8. ## Re: Natural Deduction: Predicate Logic. Need help!

This was how I solved it, and I'm not sure if it's correct...

Code:
1.   |
2.   |--------
3.   |     | Ǝx.~P(x)
4.   |     |----
5.   |     |  |  [c]
6.   |     |  |  ~P(c)
7.   |     |  |------
8.   |     |  |  |  ∀x.P(x)
9.   |     |  |  |------
10.  |     |  |  |  P(c)                       ∀E: 9
11.  |     |  |  |  _L                         _LI: 6,10
12.  |     |  |  ~∀x.P(x)                   ~I: 8-11
13.  |     |  ~∀x.P(x)                      ƎE: 3,5-12
14.  |   (Ǝx.~P(x)) ---> ~∀x.P(x)     -->I:3-13
btw, _L is $\bot$. It appears as an image, so it messed up the indent..

9. ## Re: Natural Deduction: Predicate Logic. Need help!

Seems OK. This is not a remark about this derivation, but the rule deriving ⊥ from A and ~A should be called ~E. In some precise sense it is dual to ~I. In fact, if ~A is considered an abbreviation for A -> ⊥, then ~I becomes ->I and ~E becomes ->E. As for ⊥, it has an elimination rule but no introduction rule.

10. ## Re: Natural Deduction: Predicate Logic. Need help!

Cheers, so does it mean that my working is acceptable?

Oh btw, I was following the rules that my lecturer provided for us. Here's the screenshot

As an alternative to my answer above (I will post it soon) from using ⊥E, can it be safe to assume ⊥ = "~∀x.P(x)" ?

11. ## Re: Natural Deduction: Predicate Logic.
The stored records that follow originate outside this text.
Calculated properties

crystal	symmetry	case	functional	remark	result
La2Mg(110) surface	P4/mmm, no. 123	t_film = 5.3 Å	SG4	-	density of states within about 0.2 eV of the Fermi level 1.741 states/eV per atom
Al2PdPt8(001) surface	C2/m, no. 12	t_film = 11.9 Å	r2SCAN+SOC	-	density of states within about 0.2 eV of the Fermi level 0.782 states/eV per atom
V(001) surface	Pm-3n, no. 223	t_film = 11.2 Å	WC	-	density of states within about 0.2 eV of the Fermi level 1.507 states/eV per atom
Ga6NiCo5(010) surface	Cmmm, no. 65	t_film = 6.0 Å	SOGGA	-	density of states within about 0.2 eV of the Fermi level 0.796 states/eV per atom; largest spin moment on one atom 0.001 μB
Pt2GdSi2(100) surface	P4/nmm, no. 129	t_film = 4.2 Å	BEEF-vdW	-	density of states within about 0.2 eV of the Fermi level 0.755 states/eV per atom; spin polarisation near the Fermi level -19.79 %; largest spin moment on one atom 6.724 μB
HfTaS3Se	Pm	sheet, 1 layer	HSEsol	doubtful	density of states within about 0.2 eV of the Fermi level 0.311 states/eV per atom
In4PtSr(110) surface	Cmcm, no. 63	t_film = 4.4 Å	r2SCAN	-	density of states within about 0.2 eV of the Fermi level 0.644 states/eV per atom
V4C2PS	P-6m2, no. 187	-	LDA	-	density of states within about 0.2 eV of the Fermi level 0.561 states/eV per atom
ordered Hf0.5Ti0.5Ni(010) surface	P21/m, no. 11	t_film = 7.9 Å	MS1	-	density of states within about 0.2 eV of the Fermi level 0.846 states/eV per atom
Pt2MnSc	I4/mmm, no. 139	-	r2SCAN	-	density of states within about 0.2 eV of the Fermi level 0.334 states/eV per atom; mean Fermi velocity 6.272 10⁵ m/s; spin polarisation near the Fermi level -20.30 %; largest spin moment on one atom 4.233 μB
HfTa2Mn3	-	(110) film, about 9 Å thick, with Fe for the outermost Mn	PBEsol	-	density of states within about 0.2 eV of the Fermi level 0.917 states/eV per atom; spin polarisation near the Fermi level -30.22 %; largest spin moment on one atom 0.733 μB
ordered Ba0.8Sr0.2Zn(110) surface	P4/mmm, no. 123	t_film = 11.2 Å	r2SCAN+SOC	-	density of states within about 0.2 eV of the Fermi level 0.933 states/eV per atom
Mo2Si3C5	Imm2, no. 44	-	LDA	-	density of states within about 0.2 eV of the Fermi level 0.407 states/eV per atom
4H-Ag(11-20) surface	P63/mmc, no. 194	t_film = 4.3 Å	HSE06	doubtful	density of states within about 0.2 eV of the Fermi level 0.388 states/eV per atom
SrAuBi	P-6m2	(11-20) surface, 7.2 Å film	HSE06	-	density of states within about 0.2 eV of the Fermi level 0.188 states/eV per atom
MoTa5	Cmmm, no. 65	-	LDA	-	density of states within about 0.2 eV of the Fermi level 1.126 states/eV per atom
NiV2Se4	C2/m	-	HISS	-	density of states within about 0.2 eV of the Fermi level 0.239 states/eV per atom
Zn3Mg4(0001) surface	P63/m, no. 176	t_film = 6.9 Å	r2SCAN	-	density of states within about 0.2 eV of the Fermi level 0.326 states/eV per atom
BaZn2InSn	-	(100) film, about 9 Å thick (on the ordered crystal's own axes)	vdW-DF-C09	doubtful	density of states within about 0.2 eV of the Fermi level 0.387 states/eV per atom
ordered Mg0.8Zn0.2Y(110) surface	P4/mmm, no. 123	t_film = 10.3 Å	PBEsol	-	density of states within about 0.2 eV of the Fermi level 1.296 states/eV per atom
Sn2In6Mg(10-10) surface	P-3m1, no. 164	t_film = 9.0 Å	LDA	doubtful	density of states within about 0.2 eV of the Fermi level 0.309 states/eV per atom
WSi	-	film, in (101) orientation,, thickness ≈ 11 Å	PBEsol	-	density of states within about 0.2 eV of the Fermi level 0.352 states/eV per atom
PdNb	-	film, in (101) orientation,, around 9 Å thick, {111} surface in the parent cubic setting, substitutional Mn on the outermost Nb sites	PBEsol+SOC	-	density of states within about 0.2 eV of the Fermi level 0.950 states/eV per atom; largest spin moment on one atom 3.858 μB; largest orbital moment on one atom, in size 0.009 μB
Co5Pd	P4/mmm	-	PBEsol	-	density of states within about 0.2 eV of the Fermi level 1.129 states/eV per atom; spin polarisation near the Fermi level -72.82 %; shear modulus (Hill average) 101.5 GPa; Young's modulus (Hill average) 265.5 GPa; elastic constant C11 397.8 GPa; elastic constant C12 95.77 GPa
Al3Ir2Mn	P4/mmm, no. 123	-	r2SCAN	-	density of states within about 0.2 eV of the Fermi level 0.289 states/eV per atom; spin polarisation near the Fermi level -18.87 %; largest spin moment on one atom 3.023 μB
Zr4InGeN2	P-6m2	(11-20) surface, 4.9 Å film	r2SCAN	-	density of states within about 0.2 eV of the Fermi level 0.666 states/eV per atom
CuInSn2	P4/mmm	(110) surface, 11.3 Å film	r2SCAN	-	density of states within about 0.2 eV of the Fermi level 0.453 states/eV per atom
Bi2Sc2Sr2S	I4/mmm, no. 139	-	HSE06	-	density of states within about 0.2 eV of the Fermi level 0.976 states/eV per atom
Sc3Se2S(001) surface	Immm, no. 71	t_film = 17.1 Å	HISS	-	density of states within about 0.2 eV of the Fermi level 0.359 states/eV per atom
SnNi2LaP	-	film, in (100) orientation,, around 11 Å in thickness, indices relative to the ordered structure's axes, outermost La exchanged for Y	WC	-	density of states within about 0.2 eV of the Fermi level 0.699 states/eV per atom
ZnSc3N(110) surface	Cmcm, no. 63	t_film = 9.4 Å	HISS	-	density of states within about 0.2 eV of the Fermi level 0.531 states/eV per atom
Zn2Ni6Ge	-	film, in (10-10) orientation,, around 12 Å in thickness, indices relative to the ordered structure's axes, outermost Ni exchanged for Pt	HISS	-	density of states within about 0.2 eV of the Fermi level 0.412 states/eV per atom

Need help!

Originally Posted by nash160
Cheers, so does it mean that my working is acceptable?
I think it's fine. One thing is that I am not sure it is necessary to number lines that don't have formulas.

Originally Posted by nash160
Oh btw, I was following the rules that my lecturer provided for us.
Rule names is not a big deal.

Originally Posted by nash160
As an alternative to my answer above (I will post it soon) from using ⊥E, can it be safe to assume ⊥ = "~∀x.P(x)" ?
I am nor sure I understand "As an alternative to my answer... from using ⊥E." Did you use ⊥E? And of course ⊥ and ~∀x.P(x) are completely different formulas.